**Work instructions**
Which ingredients does the recipe for Jalapeno Cheddar Biscuits say to whisk together in a large mixing bowl? List all of them.

Print
clock clock iconcutlery cutlery iconflag flag iconfolder folder iconinstagram instagram iconpinterest pinterest iconfacebook facebook iconprint print iconsquares squares iconheart heart iconheart solid heart solid icon
jalepno cheddar biscuits stacked in a bowl.

Jalapeno Cheddar Biscuits Recipe

5 Stars 4 Stars 3 Stars 2 Stars 1 Star No reviews
  • Author: Katya
  • Prep Time: 30 min
  • Cook Time: 20 min
  • Total Time: 50 minutes
  • Yield: 8-10 1x
  • Category: Side
  • Method: Baked
  • Cuisine: American

Description

These are our go-to Jalapeno Cheddar Biscuits during soup season! They are the perfect blend of savory flavors that will leave your taste buds tingling.


Ingredients

Units Scale
  • 2 1/2 cups (313 g) all-purpose flour, spoon & leveled, plus more as needed
  • 1 Tbsp. baking powder
  • 1 tsp. kosher salt
  • 1/2 tsp. black pepper
  • 1 tsp. garlic powder
  • 8 Tbsp. very cold unsalted butter, diced
  • 1 cup grated sharp Cheddar cheese
  • 2 jalapenos, finely chopped, remove seeds
  • 1 cup cold buttermilk, shaken
  • 2 tsp. honey
  • 1 egg, beaten with 1 Tbsp. water or buttermilk

Instructions

  1. Preheat the oven to 425F and line a baking sheet with parchment paper.
  2. In a large mixing bowl, whisk together the flour, baking powder, salt, pepper, and garlic powder.
  3. Add diced butter to the flour mixture. Use a pastry cutter or the back of a fork to cut the butter into the flour until the mixture resembles coarse crumbs.
  4. With a fork, stir in cheddar cheese and jalapenos until evenly distributed. 
  5. Make a well in the center of the flour mixture and pour the buttermilk and honey. Stir gently with a wooden spoon just until moistened and combined. Do not overmix the dough. The dough should be shaggy and crumbly (see photos above).
  6. Turn the dough out onto a floured surface and bring it together with floured hands. The dough will become sticky as you work it with your hands (flour your hands as needed). Flatten it with your hands into a ¾-inch thick rectangle. Fold the left side into the middle, then the right side on top. Flatten it into a ¾-inch thick rectangle. Repeat the folding technique. Flatten the dough into a ¾-inch thick rectangle and repeat the folding technique one last time. 
  7. Flatten the dough into ¾-inch thick rectangle. Cut into 3-inch circles using a biscuit cutter, cookie cutter, or glass and place on the prepared baking sheet. Do not twist the cutter when pressing down as it will seal off the edges of the dough and prevent them from rising. Gather the scraps, pat them out again, and cut more biscuits until all the dough is used.

**Data to examine**
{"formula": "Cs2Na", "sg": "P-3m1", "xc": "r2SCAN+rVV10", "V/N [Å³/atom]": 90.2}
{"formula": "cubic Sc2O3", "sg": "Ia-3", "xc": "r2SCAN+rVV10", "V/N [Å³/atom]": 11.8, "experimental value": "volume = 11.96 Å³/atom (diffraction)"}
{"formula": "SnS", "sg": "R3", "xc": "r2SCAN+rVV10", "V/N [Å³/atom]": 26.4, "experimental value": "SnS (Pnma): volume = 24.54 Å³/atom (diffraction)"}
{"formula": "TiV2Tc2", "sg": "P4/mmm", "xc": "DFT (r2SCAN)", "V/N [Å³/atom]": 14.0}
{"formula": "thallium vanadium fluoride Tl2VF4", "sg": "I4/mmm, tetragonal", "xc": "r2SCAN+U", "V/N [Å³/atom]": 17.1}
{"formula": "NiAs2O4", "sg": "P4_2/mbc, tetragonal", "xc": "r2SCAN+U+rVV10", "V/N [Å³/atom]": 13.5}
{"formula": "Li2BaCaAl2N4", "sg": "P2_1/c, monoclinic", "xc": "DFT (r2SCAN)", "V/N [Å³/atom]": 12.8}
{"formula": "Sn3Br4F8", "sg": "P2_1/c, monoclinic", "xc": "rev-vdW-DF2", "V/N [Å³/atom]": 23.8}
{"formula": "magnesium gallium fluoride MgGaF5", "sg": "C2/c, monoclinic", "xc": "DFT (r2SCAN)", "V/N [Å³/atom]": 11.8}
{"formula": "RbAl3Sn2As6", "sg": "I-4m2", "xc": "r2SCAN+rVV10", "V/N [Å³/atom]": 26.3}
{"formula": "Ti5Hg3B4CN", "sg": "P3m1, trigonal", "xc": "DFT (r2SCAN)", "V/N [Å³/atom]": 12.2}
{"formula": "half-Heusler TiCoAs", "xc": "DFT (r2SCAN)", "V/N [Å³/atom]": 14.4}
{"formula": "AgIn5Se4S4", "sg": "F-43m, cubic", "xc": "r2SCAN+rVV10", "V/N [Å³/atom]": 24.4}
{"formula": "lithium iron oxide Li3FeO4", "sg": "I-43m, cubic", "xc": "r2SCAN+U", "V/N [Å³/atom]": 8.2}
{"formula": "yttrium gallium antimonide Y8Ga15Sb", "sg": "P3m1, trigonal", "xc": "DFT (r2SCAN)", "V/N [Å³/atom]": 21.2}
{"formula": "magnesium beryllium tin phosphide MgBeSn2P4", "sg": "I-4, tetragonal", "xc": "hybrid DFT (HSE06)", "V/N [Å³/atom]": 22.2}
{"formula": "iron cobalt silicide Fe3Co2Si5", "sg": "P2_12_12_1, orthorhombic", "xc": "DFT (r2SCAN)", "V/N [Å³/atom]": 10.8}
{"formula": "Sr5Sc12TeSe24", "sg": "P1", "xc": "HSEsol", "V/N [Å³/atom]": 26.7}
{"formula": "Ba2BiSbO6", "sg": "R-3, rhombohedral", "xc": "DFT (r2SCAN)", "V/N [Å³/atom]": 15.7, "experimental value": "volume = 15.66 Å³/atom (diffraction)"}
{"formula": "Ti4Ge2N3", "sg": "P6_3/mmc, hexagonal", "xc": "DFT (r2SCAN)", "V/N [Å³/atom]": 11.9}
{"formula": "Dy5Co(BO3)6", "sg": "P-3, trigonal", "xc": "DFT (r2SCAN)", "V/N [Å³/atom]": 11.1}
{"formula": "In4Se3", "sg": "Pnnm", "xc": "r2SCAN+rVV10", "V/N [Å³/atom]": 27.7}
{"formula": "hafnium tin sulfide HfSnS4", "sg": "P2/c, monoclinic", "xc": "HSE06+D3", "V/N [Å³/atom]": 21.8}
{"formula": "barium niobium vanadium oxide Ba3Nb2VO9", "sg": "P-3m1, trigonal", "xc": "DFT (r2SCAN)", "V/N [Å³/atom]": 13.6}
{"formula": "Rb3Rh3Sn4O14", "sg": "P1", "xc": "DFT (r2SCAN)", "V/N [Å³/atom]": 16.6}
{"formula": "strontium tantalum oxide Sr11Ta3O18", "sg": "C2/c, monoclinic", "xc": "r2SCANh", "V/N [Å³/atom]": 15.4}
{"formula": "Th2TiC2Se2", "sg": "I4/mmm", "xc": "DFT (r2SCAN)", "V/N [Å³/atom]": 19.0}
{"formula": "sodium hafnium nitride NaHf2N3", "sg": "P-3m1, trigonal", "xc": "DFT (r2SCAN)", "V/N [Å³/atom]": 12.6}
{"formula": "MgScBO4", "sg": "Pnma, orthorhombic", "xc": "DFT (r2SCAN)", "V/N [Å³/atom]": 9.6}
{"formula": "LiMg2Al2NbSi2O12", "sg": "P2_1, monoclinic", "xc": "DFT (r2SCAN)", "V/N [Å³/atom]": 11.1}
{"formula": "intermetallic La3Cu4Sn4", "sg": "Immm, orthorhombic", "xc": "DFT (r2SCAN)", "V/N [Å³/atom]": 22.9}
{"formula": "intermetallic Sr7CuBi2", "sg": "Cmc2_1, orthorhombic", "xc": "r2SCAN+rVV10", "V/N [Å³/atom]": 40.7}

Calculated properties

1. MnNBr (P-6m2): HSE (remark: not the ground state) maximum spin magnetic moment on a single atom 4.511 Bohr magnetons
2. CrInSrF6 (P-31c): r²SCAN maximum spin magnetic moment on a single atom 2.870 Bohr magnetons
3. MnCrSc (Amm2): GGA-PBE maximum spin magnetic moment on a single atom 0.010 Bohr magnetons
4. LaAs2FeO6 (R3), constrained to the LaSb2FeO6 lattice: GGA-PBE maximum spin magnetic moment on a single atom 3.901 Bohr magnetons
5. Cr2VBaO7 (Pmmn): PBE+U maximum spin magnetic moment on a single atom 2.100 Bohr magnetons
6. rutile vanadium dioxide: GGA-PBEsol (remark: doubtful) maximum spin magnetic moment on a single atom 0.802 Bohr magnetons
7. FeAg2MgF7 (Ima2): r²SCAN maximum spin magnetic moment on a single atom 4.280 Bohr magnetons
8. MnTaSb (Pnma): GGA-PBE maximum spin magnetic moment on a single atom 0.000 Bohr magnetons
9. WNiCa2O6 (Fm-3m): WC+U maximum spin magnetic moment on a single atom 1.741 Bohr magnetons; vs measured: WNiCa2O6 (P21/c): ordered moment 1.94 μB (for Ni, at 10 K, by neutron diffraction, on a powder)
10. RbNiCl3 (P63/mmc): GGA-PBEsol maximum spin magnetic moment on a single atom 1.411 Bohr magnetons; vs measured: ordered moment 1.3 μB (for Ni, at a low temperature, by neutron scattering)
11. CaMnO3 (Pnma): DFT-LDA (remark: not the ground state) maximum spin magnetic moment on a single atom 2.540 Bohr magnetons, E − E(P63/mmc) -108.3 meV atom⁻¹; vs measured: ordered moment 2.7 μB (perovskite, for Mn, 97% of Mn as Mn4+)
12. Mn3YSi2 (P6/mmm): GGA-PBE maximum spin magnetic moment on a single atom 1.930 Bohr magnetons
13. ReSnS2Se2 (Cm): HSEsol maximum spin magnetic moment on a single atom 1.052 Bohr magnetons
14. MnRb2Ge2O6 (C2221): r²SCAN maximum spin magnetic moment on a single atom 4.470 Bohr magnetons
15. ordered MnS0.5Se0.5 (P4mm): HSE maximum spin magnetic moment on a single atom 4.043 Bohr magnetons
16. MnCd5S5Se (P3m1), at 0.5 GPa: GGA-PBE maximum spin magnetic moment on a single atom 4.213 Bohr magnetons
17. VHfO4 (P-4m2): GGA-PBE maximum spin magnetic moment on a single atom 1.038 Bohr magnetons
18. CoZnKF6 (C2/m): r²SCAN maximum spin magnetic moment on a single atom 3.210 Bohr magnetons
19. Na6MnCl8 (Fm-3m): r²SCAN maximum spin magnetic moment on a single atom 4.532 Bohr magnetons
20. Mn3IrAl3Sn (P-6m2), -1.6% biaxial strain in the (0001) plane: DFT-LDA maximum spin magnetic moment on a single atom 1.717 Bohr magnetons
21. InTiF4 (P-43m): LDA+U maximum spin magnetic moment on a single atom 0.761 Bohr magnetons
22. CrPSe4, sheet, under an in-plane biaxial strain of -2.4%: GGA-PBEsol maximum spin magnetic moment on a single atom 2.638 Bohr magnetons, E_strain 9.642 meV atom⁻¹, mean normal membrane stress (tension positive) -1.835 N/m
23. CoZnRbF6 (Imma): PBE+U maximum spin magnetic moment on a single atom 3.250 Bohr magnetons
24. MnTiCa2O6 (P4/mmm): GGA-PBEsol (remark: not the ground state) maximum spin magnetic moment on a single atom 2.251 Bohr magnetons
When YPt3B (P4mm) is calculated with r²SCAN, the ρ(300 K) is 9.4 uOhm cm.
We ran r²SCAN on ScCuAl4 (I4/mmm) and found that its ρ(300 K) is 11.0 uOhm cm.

**Your solution**
Flour, baking powder, salt, pepper, and garlic powder.